The residents of Florida were in for a visual treat when SpaceX launched 53 internet satellites, known as Starlinks satellite, into space.
The Falcon 9 rocket's launch didn’t create any excitement per se, but the after effect of it that illuminated the sky mesmerized millions of people in the city.
On early Thursday morning, many witnessed a striking spectacle above—an ethereal cloud of illuminated gases that resembled a jellyfish.
It earned the moniker “space jellyfish” from the expanding gasses behind the rocket that created these eerie colored clouds.
Explaining the phenomenon, SpaceX's director of Dragon mission management Jessica Jenson told media, "Basically, what's happening is, it's still dark outside, but you have the sun illuminating the plume as it's in space."
Chris Combs, a professor of aerodynamics and mechanical engineering at the University of Texas at San Antonio, on Twitter wrote that it is a combination of physics and perfect timing.
Combs explained that the long, blobby "body" of the jellyfish is, simply, exhaust leaving the Falcon 9's rocket engine nozzle.
The reason the exhaust takes on such a bulbous shape has to do with the pressure difference inside and outside the nozzle.
In this case, the exhaust leaving the nozzle is "under-expanded" – meaning the gas is at higher pressure than the ambient air around it as the exhaust leaves the engine's nozzle, reports Live Science.
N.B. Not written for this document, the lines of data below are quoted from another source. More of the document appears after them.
Calculated properties

| compound | symmetry | case | theory | remark | result | measured |
|---|---|---|---|---|---|---|
| MoCu2Au2 | P-3m1 | on the lattice of MoPd2Au2 | DFT (PBEsol) | - | density of electronic states g(E) within roughly 0.2 eV on either side of the Fermi level 0.556 states/eV per atom | - |
| Ir2Au | I4/mmm, no. 139 | - | HSE06 hybrid DFT | - | density of electronic states g(E) within roughly 0.2 eV on either side of the Fermi level 0.591 states/eV per atom; mean Fermi velocity ⟨vF⟩ 5.122 10⁵ m/s | - |
| K2SeS | P6_3mc, no. 186 | (0001)-plane biaxial strain: +1.5% | r2SCAN meta-GGA | - | strain energy 2.133 meV atom⁻¹; mean in-plane stress σ∥ (positive = tensile) 0.695 GPa | - |
| Pt2AuAl | P4/mmm | - | EAM (force field) | - | lowest zone-centre optic mode frequency (negative when imaginary) 79.29 cm^-1 | - |
| Zr6Si2P | P-62m, no. 189 | - | DFT-LDA | - | density of electronic states g(E) within roughly 0.2 eV on either side of the Fermi level 0.337 states/eV per atom | - |
| MoPt2-type WPt2 | - | - | BLYP | - | density of electronic states g(E) within roughly 0.2 eV on either side of the Fermi level 0.621 states/eV per atom; mean Fermi velocity ⟨vF⟩ 5.073 10⁵ m/s | - |
| YPtZnAl2 | I4mm, no. 107 | - | PET-MAD-S 1.6 (machine-learned potential) | - | cell volume per atom 18.4 Å³/atom | - |
| BaAlGaSn2 | I-4m2, no. 119 | lattice parameters set to BaMgGaSn2 values | HSE06 hybrid DFT | - | computed E_gap 0.00 eV | - |
| GaBP2 | R3m, no. 160 | +3% axial strain in the [1-100] direction | OFR2 | - | computed E_gap 0.46 eV | - |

To match the ambient background pressure in the atmosphere, the rocket exhaust drops its own pressure by expanding as soon as it leaves the nozzle, he said.
"In under-expanded exhaust you get expansion fans at the nozzle exit to decrease pressure and match background: jellyfish, at high altitude.”
Now explaining the reason behind the glow, Comb said that it is purely because of the timing.
Since the rocket launch occurred in the pre-dawn hours of Thursday morning (around 5:45 a.m. local time), light from the sun came from just over the horizon, illuminating up the exhaust plume, causing it to glow brightly against the dark sky, he said.